What is an “artist’s date”? At least two hours a week spent in solitude, doing something that gets your cerebral synapses clicking. Our group decided that the activity we most coveted was reflective rather than educational. That is, a chance to reconnect in silence to the world of feeling and experience around us. That could be meditation. Could be a walk in the woods, a paddle on the beautiful Hillsborough River. An afternoon in the garden, working or just basking in beauty. Or even browsing an art book without reading the captions.

Can you imagine writing a poem without a stock of mental and emotional images? No, and novelists are no different. If you’ve depleted your stock, the way to recharge is usually not to take a course or watch a podcast or even to talk to fellow authors, although all of those things can galvanize your desire to write. Our professional activity happens in the head, the heart. And thus, to refill the old cistern, we have to open aforesaid body parts to replenishment. To take time in silence to sense the world, to enjoy it, to remember. To let it rewrite us, so we in turn can write.

Make All Things New

Think of it, as Cameron suggests, as a date. You’re alone with your very best friend—you! Nothing but kindly vibes permitted. No other company needed. No distractions tolerated. You’re here for one purpose: to let the crust of too-many-activities-too-many-stimuli crumble, leaving you fresh and permeable to sensations. Multiply this by two weeks and add some magical location like the Amalfi Coast or Santa Barbara, and you have a writer’s retreat.  That will cost you bucks. But just two hours a week, faithfully claimed? The cheapest brain-lift ever!

At Ease

Some of our group want to keep a journal, knowing the impressions that flow in those paradisal moments will be supercharged with imagination. Others eschew even that amount of direction. Suit yourself, because this is all about YOU. That’s why it has to be solitary. Everybody’s needs are different. I am fed most by being out of doors in a very green place. France in May with roses blooming, anyone?

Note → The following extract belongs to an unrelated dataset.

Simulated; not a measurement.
{"formula": "Ra2YbWO6", "space_group": "Fm-3m", "property": "a calculation that gave no result", "of": {"calculation": "the spins' linear response", "settings": {"transition": "Curie", "functional": "r2SCAN"}}, "method": {"name": "the spins' linear response, for the crystal as relaxed in r²SCAN+U (U = 3 eV on W)", "program": "dft"}, "notes": ["The remaining notes are on the crystal's structure and ground state.", "Nearly all the compounds of Ra from which the hull is built are copies of like elements' compounds, so a missing competing phase is likelier than usual.", "r²SCAN binds trivalent Yb too weakly, by about 0.6 eV for each Yb atom beyond its usual error, and divalent YbCl₂ by 0.4, in our tests against measurement. It also puts Yb's filled 4f levels too high, which narrows the gap of a compound of divalent Yb or closes it.", "r²SCAN+U can choose the wrong magnetic order, or give one to a crystal that really has none."], "caution": "The crystal's structure or ground state is in some doubt; see the notes after the results.", "structure": {"cell": {"a": 8.48}, "sites": [["Ra", "8c", 0.25, 0.25, 0.25], ["Yb", "4a", 0, 0, 0], ["W", "4b", 0.5, 0.5, 0.5], ["O", "24e", 0.2688, 0, 0]], "relaxed_in": "r²SCAN+U (U = 3 eV on W)", "starting_structure": "a guess, made by putting other elements into another crystal's structure, with its cell estimated from like compounds, by learned potentials and a fit to DFT's volumes"}, "ground_state": {"method": "r²SCAN+U", "program": "dft", "energy_above_hull_meV_per_atom": 6, "magnetic_order": "ferrimagnetic"}, "notes_on_the_results": {"notes": ["The calculation in r²SCAN gave no ordering temperature. The response leaves out the U with which the crystal was relaxed. In this calculation the moments die, so there is nothing to couple.", "The remaining notes are on the crystal's structure and ground state.", "The crystal lies 6 meV per atom above another structure of this formula, one built by analogy with a form of Ba₂TbWO₆, in space group I4/mmm.", "A distortion to a lower symmetry strains the crystal by up to 0.4%, which is averaged out in the structure that is given.", "The crystal comes out as a metal with its U, which suits insulators: a U favours moments, and an order of charges or orbitals that would open a gap can be missed."]}, "run_times": {"this_calculation": ["r²SCAN single point (10 atoms, 98 k-points, spin-polarised, light settings): 78 s on 4 vCPUs (Intel Xeon)."]}}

This setting has nothing to do with anything I write about, and that’s part of the deal. The date isn’t to do research: “What does it feel like to be under a rosebush in May?” There’s no objective. It’s just a space to be, for a change, without doing or accomplishing. The results will happen on their own. Almost unimaginable, isn’t it—not accomplishing anything, and being at peace with that? If you’re an American, it may take a little while not to feel antsy when left alone in unproductive silence.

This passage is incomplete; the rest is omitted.